_WORK ITEM:_
Determine the number of lines in the data below that contain the string "OMat", and respond with that number alone.

%%

First-principles data

compound, case, theory, remark, ¹⁷O quadrupole coupling C_Q (eQV_zz/h) [MHz], electric field gradient asymmetry parameter
amorphous InGaZnO4 (cooled at 3 K/ps), "O atom (bonded to 2 In and 2 Zn; 3.59 Å from the defect) at interstitial H (charge -1; as a hydroxyl; nearest metals Zn at 2.3 Å, Zn at 2.5 Å, In at 2.6 Å, In at 2.6 Å and Ga at 3.0 Å)", r2SCAN meta-GGA, "such values missed their lab check; a learned potential made the glass; it may ionize in a larger cell; metals trap two of the electrons, and in HSE06 such forms are almost never as stable as charge +1", -3.22, 0.59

Calculated properties

formula, space group, case, functional, remark, result
ScGe₂SbS₅, "P3m1, trigonal", (0001) plane strained biaxially by -1%, rev-vdW-DF2, -, unit-cell parameter a 3.770 angstrom; c lattice constant 15.41 angstrom; volumetric mass density 4.133 g cm⁻³; average nearest-neighbor distance 2.618 angstrom; shortest bond length from S to its first coordination sphere 2.503 angstrom; maximum distance from S to its first-shell neighbors 2.926 angstrom
tungsten triselenide, "Pm-3m, cubic", -, TPSS, doubtful: it includes the strain energy of another functional's geometry, ΔE (vs. P-421m phase) 203.6 meV atom⁻¹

DFT results

compound  space group  functional  G0W0 electron lifetime at 2 eV [fs]  inelastic mean free path (IMFP) of 2 eV electrons from G₀W₀ [nm]  inelastic mean free path (IMFP) of 5 eV electrons from G₀W₀ [nm]  τ_h at 2 eV (G₀W₀) [fs]  hole IMFP at 2 eV (G0W0) [nm]
SnSbSe3  R3m  G₀W₀@r2SCAN  8.6  3.4  1.1  5.6  2.5
CoGa3  P42/mnm  G₀W₀@r2SCAN  7.3  5.1  2.2  7.4  0.7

Calculations on interstitial H near the interface of amorphous HfO2 on monolayer WSe2 (0.4 Å into the monolayer WSe2 from interface 1, bonded to 1 O at charge +1, bonded to 1 Hf at charge -1) with HSE06+D3(BJ) (remark: one site in one model; one charge is only metastable; its depth differs with its charge; this method missed its lab check; includes rebonding) yield a vertical level above valence band of monolayer WSe2 (charge 0 to +1) of 0.15 eV, an energy gained by relaxing the defect in charge state +1 from the geometry of charge state 0 of 2.64 eV and a ΔQ (+1/0) of 15.6 amu^½ Å.

With HSE06+D3(BJ), we obtain for a onefold-coordinated O atom bonded to a single Al near the interface of amorphous Al2O3 on monolayer WSe2 (distance from interface 2 into the amorphous Al2O3: 1.0 Å) (remark: one site in one model; a metastable level; not converged with the cell's size; this method missed its lab check; includes rebonding) a vertical level above valence band of monolayer WSe2 (charge +1 to 0) of 1.15 eV, an energy gained by relaxing the defect in charge state 0 from the geometry of charge state +1 of 1.12 eV and a ΔQ (+1/0) of 25.3 amu^½ Å.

Calculated properties

Within GGA-PBEsol, Ga2Al3As5 (C2) is found to have a volume of 22.8 Å³/atom.
Ba2MnTeO6 (Fm-3m) (biaxially strained by -0.75% in the (001) plane) was studied in r²SCAN (remark: not the ground state), where its volume equals 13.8 Å³/atom. Measurements on unstrained Ba2MnTeO6 (Fm-3m) find a volume of 13.84 Å³/atom (100 K, diffraction).
CsNbCl6 (R-3) (at p = 8 GPa) was studied in r²SCAN, where its volume equals 22.8 Å³/atom.
Within rVV10, Hf2SnS3Se3 (P3m1) (biaxially strained by +1.5% in the (0001) plane) is found to have a volume of 25.0 Å³/atom.
Within HISS+SOC, SrCaPt2Ga (Imm2) is found to have a volume of 22.5 Å³/atom.
Within MS-B86bl, A15 Cr3Pt (at p = 1.5 GPa) is found to have a volume of 12.2 Å³/atom. Measurements on Cr3Pt (Pm-3n) at ambient pressure find a volume of 13.03 Å³/atom (diffraction).
Within PET-OMat-S (machine-learned potential), BaAuSi (P-6m2) is found to have a volume of 27.6 Å³/atom.
Within PET-OMAD-S (machine-learned potential), MgHfCu2Ga2 (P-3m1) is found to have a volume of 15.7 Å³/atom.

PBEsol gives ilmenite-type LiNbO3 (space group R-3) (at 4 GPa) a lowest optical-branch frequency at the BZ center (negative for an imaginary mode) of 173.2 cm^-1.

PBEsol gives Ga2PAs (space group Pmn21) an enthalpy of formation of -0.36 eV atom⁻¹.

PET-OMat-S+D3(BJ) (machine-learned potential) predicts that TiPtSi (space group F-43m) (remark: without LO-TO splitting) has a highest-frequency Γ mode without LO–TO splitting of 305 cm^-1.

r2SCAN gives 1T-platinum diselenide (space group P-3m1) ((0001) in-plane biaxial strain of +1.5%, no out-of-plane cell relaxation) a near-Fermi-level density of states (DOS, window half-width ≈ 0.2 eV) of 0.198 states/eV per atom and an avg. Fermi velocity v_F of 4.545 10⁵ m/s.

PBEsol gives PbMnSe₂ (space group I4₁/amd) (remark: doubtful: it includes the strain energy of another functional's geometry) an enthalpy of formation of -0.43 eV atom⁻¹.

PBE+D3(BJ) predicts that InVTe₄ (space group P2/m) (biaxially strained by +0.75% in the (001) plane) has a magnetic moment per atom of 0.14 μB/atom.

vdW-DF-C09 gives Ti3HfCN3 (space group Amm2) a volume of 10.2 Å^3/atom.

EAM (force field) gives Cu₃Co₅ (space group Pmm2) a bulk modulus B_0 of 152 GPa.

PBEsol gives titanium disilicide (TiSi₂) (space group Immm) a near-Fermi-level density of states (DOS, window half-width ≈ 0.2 eV) of 0.457 states/eV per atom and an avg. Fermi velocity v_F of 5.949 10⁵ m/s.

PET-OMat-S (machine-learned potential) gives BaPbMn2O6 (space group P-6m2) (remark: without LO-TO splitting) a highest-frequency Γ mode without LO–TO splitting of 643 cm^-1.

LDA gives ordered Ge₀.₅Si₀.₅O₂ (space group Pmn2₁) ([001], [100] shear strain component = +1.5%) a m_e* of 0.39 m₀.

PBEsol gives zinc-blende SiGe (space group F-43m) (at 4 GPa) a bulk modulus B_0 of 99 GPa.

%%

_WORKED SOLUTION:_
3